正文 2. The Japanese in the War(1)(3 / 3)

Americans went as far in the opposite direction as the Japanese in theirs. Americans threw themselves into the war effort because this fight had been forced upon us. We had been attacked, therefore let the enemy beware. No spokesman, planning how he could reassure the rank and file of Americans, said of Pearl Harbor or of Bataan, ‘These were fully taken account of by us in our plans.’ Our officials said instead, ‘The enemy asked for it. We will show them what we can do.’ Americans gear all their living to a constantly challenging world – and are prepared to accept the challenge. Japanese reassurances are based rather on a way of life that is planned and charted beforehand and where the greatest threat comes from the unforeseen.

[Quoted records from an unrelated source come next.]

Simulation summary

r2SCAN predicts that a (011) slab of orthorhombic ScTcGa [Imma] has a workfunction of 3.56 eV.
r2SCAN gives a (001) slab of orthorhombic TaGe [Pnma] a workfunction of 4.27 eV.
r2SCAN+rVV10 gives tetragonal AgMg2GaTe4 [I-4] an average volume per atom of 31.8 Å^3/atom.
r2SCAN gives a (310) slab of LiTi2O4 spinel a surface energy per unit area of 1.31 J/m².
spin-polarised G0W0@HSE06 (with r2SCAN+U's spin-orbit coupling added) predicts that AgCr3O8 [C2/m] has an energy separation between spin-up and spin-down conduction band minima from one-shot GW on HSE06 with spin-orbit interaction of 0.00 eV, a G0W0(HSE06) quasiparticle gap including SOC of 2.76 eV and an energy of the lowest unoccupied d state above the CBM (G0W0 on HSE06, with SOC) of 0.00 eV.
r2SCAN+rVV10 gives a (001) slab of orthorhombic cesium tetrathiotungstate (Cs2WS4) [Pnma] a surface energy per unit area of 0.20 J/m².
r2SCAN predicts that V2PtN [P63/mmc] has a rigidity modulus of 116 GPa and a Young modulus of 299 GPa.
Measurements on Tl2Ge2Se5 (monoclinic) find a band gap of 2.0 eV. HSE06 predicts that monoclinic Tl2Ge2Se5 [C2/c] has a theoretical electronic band gap of 2.12 eV.
spin-polarised G0W0@HSE06 (with r2SCAN+U's spin-orbit coupling added) predicts that rhombohedral Mg3NiO4 [R-3m] (start: HSE06) has a G0W0(HSE06) quasiparticle gap including SOC of 6.59 eV, an energy separation between spin-up and spin-down conduction band minima from one-shot GW on HSE06 with spin-orbit interaction of 0.17 eV and an energy of the lowest unoccupied d state above the CBM (G0W0 on HSE06, with SOC) of 0.29 eV.
r2SCAN gives a (20-21) slab of hexagonal TiReSi [P-62m] a surface energy per unit area of 2.88 J/m².
r2SCAN gives orthorhombic diniobium carbide (Nb2C) [Pbcn] an average volume per atom of 14.0 Å^3/atom.
Experiment gives CdSe0.8Te0.2 (alloy, P63mc) a band gap of 1.56 eV (film, optical absorption). G0W0 with spin-orbit coupling gives tetragonal Cd5TeSe4 [I-4] a theoretical electronic band gap of 1.50 eV.
r2SCAN+rVV10 gives rhombohedral CdSn2As2 [R-3m] an average volume per atom of 24.3 Å^3/atom.
Experiment gives MnAlGe (P4/nmm) a band gap of 0 eV (metallic, no gap). r2SCAN gives Cu2Sb-type manganese aluminum germanide a theoretical electronic band gap of 0.00 eV.
r2SCAN gives a (10-17) slab of rhombohedral sodium indate (NaInO2) [R-3m] a surface energy per unit area of 0.92 J/m².
r2SCAN predicts that orthorhombic SrCaH4 [Pnma] has a ρ_calc of 2.74 g cm⁻³, a formation energy with respect to competing phases of 16 meV atom⁻¹ and a cohesive energy per atom of 2.85 eV/atom.
r2SCAN predicts that TiRh3 [Pm-3m] has a rigidity modulus of 140 GPa and a Young modulus of 354 GPa.
r2SCAN+rVV10 gives a (221) slab of orthorhombic chlorotrifluorosilane (SiClF3) [Cmc21] a surface energy per unit area of 0.10 J/m².
r2SCAN+rVV10 predicts that triclinic NaBaP3O9 [P-1] has a compression modulus of 51 GPa.
r2SCAN gives hexagonal HoMgNi2As2 [P63/mmc] (remark: 4f moments left out) a magnetic moment per atom of 0.00 μ_B/atom.
r2SCAN gives hexagonal HfPtGa [P-62c] a magnetic moment per atom of 0.00 μ_B/atom.
r2SCAN gives margarite-2M1 (CaAl4Si2O10(OH)2) a rigidity modulus of 64 GPa and a Young modulus of 160 GPa.
r2SCANh gives cubic BaSrMgTeO6 [F-43m] an average volume per atom of 12.9 Å^3/atom.
r2SCAN predicts that a (111) slab of monoclinic barium pernitride (BaN2) [C2/c] has a surface energy per unit area of 0.44 J/m².
Measurements on LaSb (NaCl type, Fm-3m) find a formation enthalpy of -70.8 kcal/mol. r2SCAN+rVV10 predicts that rock-salt lanthanum antimonide [Fm-3m] (no spin) has a formation energy from the elements of -1.52 eV/atom.
r2SCAN predicts that tetragonal MnFeAl2 [P4/mmm] has an average volume per atom of 13.4 Å^3/atom.
r2SCAN gives a (010) slab of monoclinic ZnRuO4 [P2/c] a workfunction of 6.47 eV.
r2SCAN+U+rVV10 gives trigonal CoAs2O6 [P-31m] a magnetic moment per atom of 0.00 μ_B/atom.
r2SCAN gives tetragonal Mn3Co4Al [I4/mmm] a rigidity modulus of 125 GPa and a Young modulus of 311 GPa.
r2SCAN predicts that tetragonal Mn3B2 [P4/mbm] has a maximum local magnetic moment of 2.08 μ_B, a saturation magnetisation μ_0M_s of 1.48 T, a spin polarization ratio at the Fermi energy (absolute value) of 56 % and an energy by which FM order is favored over the best competing order of 10 meV per magnetic atom.
r2SCAN predicts that cubic Ti3ON3 [I-43m] has a rigidity modulus of 125.3 GPa and a Young modulus of 304 GPa.
r2SCAN+rVV10 gives a (10-12) slab of hexagonal arsenic pentafluoride (AsF5) [P63/mmc] a surface energy per unit area of 0.13 J/m².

Calculated properties

With the Boltzmann equation for a metal (r²SCAN, scaled by Ziman's formula, with PBEsol's spin-orbit correction), we obtain for HfTe3 in P21/m a phonon contribution to the resistivity at 77 K from Ziman's formula with the r2SCAN functional and any spin-orbit coupling (SOC) correction of 20.17 μΩ·cm.

Calculations on the manganese iridium oxide MnIrO4 in #109 with r²SCAN+rVV10 yield a mean atomic volume of 9.9 Å³/atom.

With r2SCAN, we obtain for the Ta-Pt compound TaPt3 in #59 a total magnetic moment per atom of 0.00 Bohr magnetons per atom.

Calculations on Ba2ZnTeO6 in #166 with r2SCAN yield a total magnetic moment per atom of 0.00 Bohr magnetons per atom.

With r²SCAN+rVV10, we obtain for Hg3Te2Br2 in #199 a total magnetic moment per atom of 0.00 Bohr magnetons per atom.

With HSE06, we obtain for the calcium tin oxide Ca3Sn2O7 in #36 a computed energy gap of 4.53 eV.

With r2SCAN, we obtain for the calcium bismuth fluoride Ca2BiF in #129 a computed energy gap of 0.69 eV.

Calculations on Mg2SnSiAs4 in I-4 with HSE06 yield a computed energy gap of 1.84 eV.

With DD-RSH-CAM with spin-orbit coupling, we obtain for Cu3SbS3 in P212121 a computed energy gap of 2.09 eV. As measured, Cu3SbS3 (I-43m) has a band gap of 1.0 eV (approximate).

With r²SCAN+rVV10, we obtain for ordered Hf0.2Ti0.8Te2 in #12 a mean atomic volume of 28.0 Å³/atom.

Calculations on the scandium bismuth telluride Sc2BiTe in #166 with r2SCAN yield a total magnetic moment per atom of 0.00 Bohr magnetons per atom.

Calculations on ordered SrSe0.75S0.25 in #166 with r2SCAN yield a mean atomic volume of 30.0 Å³/atom.

With r²SCAN+rVV10, we obtain for ordered Sn0.125Si0.875 in #215 a mean atomic volume of 21.6 Å³/atom.

Calculations on a (001) slab of zirconium telluride ZrTe4 in #11 with r²SCAN+rVV10 yield a surface formation energy of 0.14 J/m2.

Calculations on MgCN2 in #166 with HSE06 yield a computed min. direct gap of 5.90 eV.

With the bands' velocities (r²SCAN, with PBEsol's spin-orbit correction), we obtain for the tantalum selenide Ta2Se in #129 an unscreened free-carrier plasma energy (r2SCAN meta-GGA, any SOC correction included) of 2.14 eV.

With r2SCAN, we obtain for a (110) slab of zirconium aluminum nitride Zr4AlN2 in #63 a vacuum work function of 2.97 eV.

Calculations on the Sc-Rh-Cu compound Sc2RhCu in #51 with r²SCAN, from the Fermi surface yield an average plasma frequency of 4.55 eV.

With linear response in r²SCAN, we obtain for the zirconium nickel carbide Zr3NiC in #63 an EPC constant λ of 0.32.

Calculations on K2Se2O7 in #15 with HSE06+D3 yield a mean atomic volume of 16.0 Å³/atom.

With r²SCAN, for the best-conducting or the mean polarisation, we obtain for the Sc-Os compound Sc11Os4 in #225 (remark: above a zero of ε1 at 1.04 eV that is too damped to count) an energy ħω_pl of the lowest plasma resonance (highest-conductivity or mean polarisation) of 14.02 eV.

Calculations on Ca5Ga2Sb6 in Pbam with Boltzmann equation in r²SCAN+rVV10 yield an off-diagonal fraction κ_OD/κ_L at 300 K (BTE, r2SCAN) of 11.39 %, a highest-to-lowest directional ratio of lattice thermal conductivity κ_l at 300 K obtained by solving the BTE with r2SCAN force constants of 2.00, a smallest eigenvalue of the κ_L tensor at 300 K (r2SCAN-BTE) of 1.26 W m⁻¹ K⁻¹, an average phonon linewidth-to-frequency ratio at 300 K from the Boltzmann transport equation with r2SCAN of 1.99 % and a direction-averaged lattice thermal conductivity κ_L at 300 K from dispersion-corrected r2SCAN of 1.69 W m⁻¹ K⁻¹.

With HSE06, we obtain for h-TbInO3 a mean atomic volume of 14.1 Å³/atom. As measured, TbInO3 (P63cm) has a volume of 14.14 Å³/atom (273 K, diffraction).

Calculations on NiAs-type PtBi with r2SCAN yield a shear modulus of 32 GPa and a tensile modulus of 89 GPa.

With r²SCAN+rVV10, we obtain for the Na-Hg-Pb compound Na2HgPb in #63 a mean atomic volume of 27.9 Å³/atom.

With PBEsol, we obtain for the Zr-Tc-Au compound Zr6Tc5Au in #164 an electrical resistivity of a square nanowire 8 nm wide at 300 K of 35.7 μΩ·cm.

With PBE0, we obtain for hexagonal YGaO3 in P63cm a PBE0 band gap of 5.47 eV.

Calculations on the (11-22) surface of GdFe4B in P6/mmm with r2SCAN yield a vacuum work function of 3.67 eV.

With r2SCAN, we obtain for ScPdSn in P-62m a shear modulus of 53 GPa and a tensile modulus of 137 GPa.

With r2SCAN, we obtain for the potassium thallium oxide KTlO2 in #194 a mean atomic volume of 15.7 Å³/atom.

With r2SCAN, we obtain for the bismuth osmium oxide Bi6OsO12 in #2 (remark: the magnetic order is undecided) a highest magnetic moment on any atom of 0.85 Bohr magnetons, a μ_0M of 0.00 T and an absolute value of the spin polarization at E_F of 0.00 %.

With r2SCAN, we obtain for FeB-type TiSi in #62 a r2SCAN square-wire resistivity ρ (w = 8 nm, T = 300 K, any SOC correction included) of 55.3 μΩ·cm, an electron mean free time in the Drude model at 300 K of 38.9 fs, a phonon contribution to the resistivity at 77 K from Ziman's formula with the r2SCAN functional and any spin-orbit coupling (SOC) correction of 1.56 μΩ·cm, an intraband plasma energy at the r2SCAN level of 2.46 eV, a d ln ρ_e-ph/dT at T = 300 K (r2SCAN, SOC-corrected where applicable) of 0.421 % per K and a maximum-to-minimum directional resistivity ratio from r2SCAN with any spin-orbit coupling correction of 1.05.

r2SCAN with hybrid band edges run on film of amorphous Y0.9Zn0.1O1.45 on GaN (remark: a learned potential made the glass) finished: hole tunneling barrier = 1.021 eV
r2SCAN+rVV10 run on Pmn21 WTe2(001) on I41/a HfGeO4(112) (remark: this method failed a lab check: work of separation) finished: work per unit area to separate the interface into two free surfaces = 0.45 J/m^2
r2SCAN+rVV10 with HSE06 band edges run on I4/mmm TiH2(101) on P4/nmm BiOF(001) (remark: this method failed a lab check: a barrier's change between two metals on one substrate) finished: E_F − E_v at the interface = 4.10 eV
r²SCAN run on Mo on AlGaAs2(001) finished: interfacial energy σ = 1.48 J/m^2
r2SCAN with HSE06 band edges run on film of YIn on Si(110) (remark: this method failed its lab check) finished: E_c − E_F at the interface = 0.37 eV, E_F − E_v at the interface = 0.75 eV
r2SCAN+rVV10 with HSE06 band edges run on monoclinic AlGa3N4(010) [wurtzite (11-20)] on cubic CuBr(110) finished: valence band offset E_v(AlGa3N4) − E_v(CuBr) = -1.24 eV, conduction band offset E_c(AlGa3N4) − E_c(CuBr) = 0.30 eV
HSE06 + SOC run on junction between In0.6875Al0.3125As and Al0.6875Ga0.3125As0.3125Sb0.6875, pseudomorphic on InP(001) finished: conduction band offset E_c(Al0.6875Ga0.3125As0.3125Sb0.6875) − E_c(In0.6875Al0.3125As) = 0.716 eV, valence band offset E_v(In0.6875Al0.3125As) − E_v(Al0.6875Ga0.3125As0.3125Sb0.6875) = -0.424 eV, calculated bandgap of In0.6875Al0.3125As = 1.003 eV, calculated bandgap of Al0.6875Ga0.3125As0.3125Sb0.6875 = 1.295 eV
r2SCAN+rVV10 run on Sr(001)/CaF2(111) (fluorite type) interface finished: interlayer distance at the interface = 2.41 Å
r²SCAN run on film of Cr3Si on AlGaAs2(001) finished: interfacial energy σ = 2.26 J/m^2
r2SCAN+rVV10 with HSE06 band edges run on thortveitite-type In2Si2O7(110) on tetragonal CaO2(001) finished: valence band offset E_v(In2Si2O7) − E_v(CaO2) = -1.45 eV, conduction band offset E_c(In2Si2O7) − E_c(CaO2) = -1.78 eV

Another constant theme in Japanese conduct of the war was also revealing about Japanese life. They continually spoke of how ‘the eyes of the world were upon them.’ Therefore they must show to the full the spirit of Japan. Americans landed on Guadalcanal, and Japanese orders to troops were that now they were under direct observation ‘by the world’ and should show what they were made of. Japanese seamen were warned that in case they were torpedoed and the order given to abandon ship, they should man the lifeboats with the utmost decorum or ‘the world will laugh at you. The Americans will take movies of you and show them in New York.’ It mattered what account they gave of themselves to the world. And their concern with this point also was a concern deeply imbedded in Japanese culture.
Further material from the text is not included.